Reports that the Securities and Exchange Commission (SEC) is preparing to repeal Rule 14a-8 would remove the federal framework underpinning shareholder proposals and turn its 2026 retreat from “no action” oversight into a full break with the process.
For Minerva, this is not just another proxy rule change. It is a test of whether shareholder proposal rights in the US can endure without the regulator that has long administered them, particularly given the absence of an equivalent foundation in company law.
The shift builds on last November’s decision to stop providing substantive “no action” guidance to issuers seeking to exclude proposals. A full repeal would go further, removing SEC involvement entirely and pushing disputes into courts and state jurisdictions.
For decades, both sides have relied on a federal administrative route that, despite criticism, offered a predictable way to test exclusions. Repeal would not end disputes, but it would move them into a more fragmented system.
Minerva CEO Sarah Wilson argued in March that shareholder proposal rights in the US are unusually fragile because they are not grounded in company law, as they are in most other developed markets. Instead, they depend on securities regulation.

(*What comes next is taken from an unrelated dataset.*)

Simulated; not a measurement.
{"formula": "Sc6PdGe2", "space_group": "P-62m", "property": "electric field gradients and quadrupole couplings", "method": {"name": "r²SCAN", "program": "our DFT code", "known_error": "In our tests on 74 crystals, none a known magnet or with a U, 83 quadrupole couplings lay typically 10% from the measured ones, but small ones can be far off, and in four salts with nearly degenerate d orbitals Fe's Mössbauer splittings were mostly 1.6 to 3 times too large."}, "notes": ["The gradients are for atoms at rest. Vzz is the tensor's principal value of largest size. A coupling is the size of eQVzz/h, for the isotope's tabulated quadrupole moment Q (Stone, IAEA, INDC(NDS)-0833, 2021). A site's number counts its element's sites in the structure's order.", "The gradient at Pd is what is left of large parts that cancel. In our repeats of gradients over 0.3 × 10²¹ V/m² that passed our other checks, our DFT code's and VASP's sizes differed by over a quarter at 3 of 36 sites of Pd and 12 of 55 of Pt.", "The gradients are those of the magnetic state, whose order, uneven filling of the orbitals or slight distortion can give a site a gradient or an asymmetry that the structure's symmetry forbids. Where it makes a site's atoms differ, the largest is given. An NQR line leaves out the hyperfine field of that order, which would split it.", "The remaining notes are on the crystal's structure and ground state.", "r²SCAN can give a metal moments that are too large, or that the real one lacks, and can choose the wrong order."], "caution": "Some of these results are doubtful; see the notes after them.", "structure": {"cell": {"a": 7.45, "c": 3.892}, "sites": [["Sc", "3f", 0.4075, 0, 0], ["Sc", "3g", 0.7426, 0, 0.5], ["Pd", "1a", 0, 0, 0], ["Ge", "2d", "1/3", "2/3", 0.5]], "relaxed_in": "r²SCAN", "starting_structure": "a calculated one from the Open Quantum Materials Database"}, "values": {"sites": {"Sc1": {"Vzz_1e21_V_per_m2": 0.42, "asymmetry": 0.82, "Vzz_axis": "at right angles to c", "isotope": "45Sc", "quadrupole_coupling_size_MHz": 2.22, "highest_NQR_line_MHz": 0.441}, "Sc2": {"Vzz_1e21_V_per_m2": 0.72, "asymmetry": 0.97, "isotope": "45Sc", "quadrupole_coupling_size_MHz": 3.84, "highest_NQR_line_MHz": 0.738}, "Pd": {"Vzz_1e21_V_per_m2": 12.5, "asymmetry": 0.0, "isotope": "105Pd", "quadrupole_coupling_size_MHz": 199, "highest_NQR_line_MHz": 59.6}, "Ge": {"Vzz_1e21_V_per_m2": 3.53, "asymmetry": 0.0, "isotope": "73Ge", "quadrupole_coupling_size_MHz": 16.7, "highest_NQR_line_MHz": 2.79}}}, "ground_state": {"method": "r²SCAN", "program": "our DFT code", "energy_above_hull_meV_per_atom": 62, "magnetic_order": "ferromagnetic"}, "notes_on_the_results": {"notes": ["At Pd and Ge, a coarser mesh of k-points may change the gradient by up to a quarter, or by 0.04 × 10²¹ V/m² where it is small.", "Where the asymmetry is near 1, Vzz's sign and axis say little."]}, "run_times": {"this_property": ["Our DFT code, r²SCAN single point with electric field gradients, 2 runs (9 atoms, spin-polarised): 47 s (1,296 k-points) and 66 s (2,541 k-points) on 16 vCPUs (AMD EPYC)."]}}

That distinction is now central. Rights based on administrative practice can be narrowed or withdrawn without legislation. Without an equivalent governance function in company law, the role does not transfer. It disappears.
The significance therefore extends beyond proxy mechanics. It raises a broader question about the durability of shareholder rights in the world’s largest capital market.

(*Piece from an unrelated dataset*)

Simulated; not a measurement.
{"formula": "WMnFe4", "space_group": "F-43m", "property": "electric field gradients and quadrupole couplings", "method": {"name": "r²SCAN", "program": "dft", "known_error": "In our tests on 74 crystals, none a known magnet or with a U, 83 quadrupole couplings lay typically 10% from the measured ones, but small ones can be far off, and in four salts with nearly degenerate d orbitals Fe's Mössbauer splittings were mostly 1.6 to 3 times too large."}, "notes": ["The gradients are for atoms at rest. Vzz is the tensor's principal value of largest size.", "Spin–orbit coupling is left out, which can move the gradients at and beside W. In our tests it moved some heavy elements' by next to nothing, and Bi's in Bi₂Se₃ by over half.", "The gradients are those of the magnetic state, whose order, uneven filling of the orbitals or slight distortion can give a site a gradient or an asymmetry that the structure's symmetry forbids. Where it makes a site's atoms differ, the largest is given.", "The remaining notes are on the crystal's structure and ground state.", "r²SCAN puts the magnetic metals Cr, Fe and Co too low in energy beside many of their compounds, so one that has been made can seem unstable, most of all where that element is among its competing phases.", "The magnetic orders were compared without spin–orbit coupling, which is strong on W, and can change which is lowest.", "r²SCAN can give a metal moments that are too large, or that the real one lacks, and can choose the wrong order."], "values": {"sites": {"W": {"Vzz_1e21_V_per_m2": 0.0}, "Mn": {"Vzz_1e21_V_per_m2": 0.0}, "Fe": {"Vzz_1e21_V_per_m2": -6.58, "asymmetry": 0.0, "Vzz_axis": "along ⟨111⟩"}}}, "structure": {"cell": {"a": 6.716}, "sites": [["W", "4a", 0, 0, 0], ["Mn", "4c", 0.25, 0.25, 0.25], ["Fe", "16e", 0.6248, 0.6248, 0.6248]], "relaxed_in": "r²SCAN", "starting_structure": "a calculated one from the Alexandria database"}, "ground_state": {"method": "r²SCAN", "program": "dft", "energy_above_hull_meV_per_atom": 81, "magnetic_order": "ferrimagnetic"}, "notes_on_the_results": {"notes": ["Among the atoms of Fe, Vzz lies along 4 different directions.", "By Löwdin's projections, Fe's d orbitals hold 6.79 electrons, and dxy + dx²−y² − (dxz + dyz)/2 − dz² is −0.15, with z along the axis of Vzz. These counts move charge from anions to cations, so they compare only between sites with like neighbours, and to about 0.03 electron. A positive imbalance makes Vzz more positive, but uneven p orbitals, which aren't counted, often outweigh it."]}, "run_times": {"this_property": ["r²SCAN single point with electric field gradients, 2 runs (6 atoms, spin-polarised): 65 s (14×14×14 k-mesh) and 1.9 min (17×17×17 k-mesh) on 4 vCPUs (AMD EPYC).", "r²SCAN single point (6 atoms, 11×11×11 k-mesh, spin-polarised): 54 s on 4 vCPUs (Intel Xeon).", "Together these used 16 vCPU-minutes."]}}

That issue is already being tested in court. In March, Interfaith Center on Corporate Responsibility and As You Sow challenged the SEC’s overhaul of the “no action” process, arguing it weakens scrutiny and limits proponents’ ability to respond.
Some companies have faced legal challenges over exclusion decisions, while others have taken a more cautious approach by including proposals they might previously have contested.

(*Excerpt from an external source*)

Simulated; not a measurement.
{"formula": "NbOBr3", "space_group": "P-42_1m", "property": "effective masses", "method": {"name": "r²SCAN+rVV10 without spin–orbit coupling or phonons, as the bare bands' conductivity masses, averaged over each edge's carriers at 300 K", "program": "The DFT code and BoltzTraP2 26.3.1"}, "notes": ["A carrier's mass is the harmonic mean over directions.", "The distance to the next band is the least at one k-point, among the states within 0.1 eV of the edge.", "Values are capped at 50 mₑ. A heavier mass is only rough, and the interpolation's noise can make it far too light.", "The remaining notes are on the crystal's structure and ground state.", "The gap of a halide in r²SCAN+rVV10 is typically 25 to 35% too narrow, by our tests."], "caution": "Some of these results are doubtful; see the notes after them.", "values": {"electron_mass_mₑ": 5.7, "electron_masses_by_direction_mₑ": {"in the ab plane": 4.9, "along c": 8.7}, "electron_density_of_states_mass_mₑ": 5.8, "effective_density_of_conduction_states_at_300_K_per_cm3": 3.5e+20, "conduction_bottom_at": "Γ", "distance_to_the_next_conduction_band_eV": 0.0, "hole_mass_mₑ": 2.4, "hole_masses_by_direction_mₑ": {"in the ab plane": "over 50", "along c": 0.83}, "hole_density_of_states_mass_mₑ": 6.1, "effective_density_of_valence_states_at_300_K_per_cm3": 3.7e+20, "valence_top_at": "Γ", "distance_to_the_next_valence_band_eV": 0.0}, "structure": {"cell": {"a": 11.576, "c": 3.884}, "sites": [["Nb", "4e", 0.1255, 0.6255, 0.204], ["O", "4e", 0.1153, 0.6153, 0.7458], ["Br", "4e", 0.3933, 0.8933, 0.7381], ["Br", "8f", 0.1058, 0.8346, 0.2532]], "relaxed_in": "r²SCAN+rVV10", "starting_structure": "a calculated one from the Materials Project"}, "ground_state": {"method": "r²SCAN+rVV10", "program": "dft", "energy_above_hull_meV_per_atom": 0, "magnetic_order": "none"}, "notes_on_the_results": {"notes": ["Holes, whose edge lies at Γ: 55 mₑ in the ab plane and 0.83 along c, with a harmonic mean of 2.43. Their density-of-states mass, with all bands and valleys, is 6.06 mₑ. Two bands meet at the edge."], "on_the_method": {"known_error": "We have no test on bands as narrow as its electrons', whose masses depend strongly on the functional, and whose real carriers often hop as small polarons, while in our tests the holes' masses of nine semiconductors were 13% off HSE06's."}}, "run_times": {"this_property": ["r²SCAN+rVV10 single point with band energies, 5 runs (20 atoms, 16 k-points): from 11 s (bands at 21 k-points) to 64 s (bands at 320 k-points) on 16 vCPUs (AMD EPYC), summing to 3.5 min.", "r²SCAN+rVV10 single point with band energies (20 atoms, 16 k-points, bands at 4 k-points): 16 s on 4 vCPUs (AMD EPYC).", "BoltzTraP2, band interpolation and Boltzmann transport (20 atoms, 18 bands, 233 irreducible k-points): 10 s on 4 vCPUs (AMD EPYC).", "Together these used 57 vCPU-minutes."]}}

A successful challenge could restore substantive review in the near term. But if the SEC proceeds with repeal, litigation would only revive the current process temporarily rather than resolve its underlying vulnerability.
Chair Paul Atkins has argued that the SEC should not opine on matters that belong to state corporate law, and that the current system allows investors with small holdings to drive engagement on issues beyond core business concerns. Resource constraints have reinforced that position.
But the argument cuts both ways. If proposal oversight is treated as outside the SEC’s remit, and company law does not fill the gap, a governance mechanism investors have treated as durable may prove contingent.
A formal SEC proposal is expected later this year, with input from investors and business groups likely to shape the outcome. The immediate question is how workable the system remains through the next proxy cycles. The more important one is whether shareholder proposal rights can remain a reliable feature of US markets if Rule 14a-8 is removed.
If Rule 14a-8 disappears, the issue is no longer how proposals are reviewed, but whether the mechanism survives at all.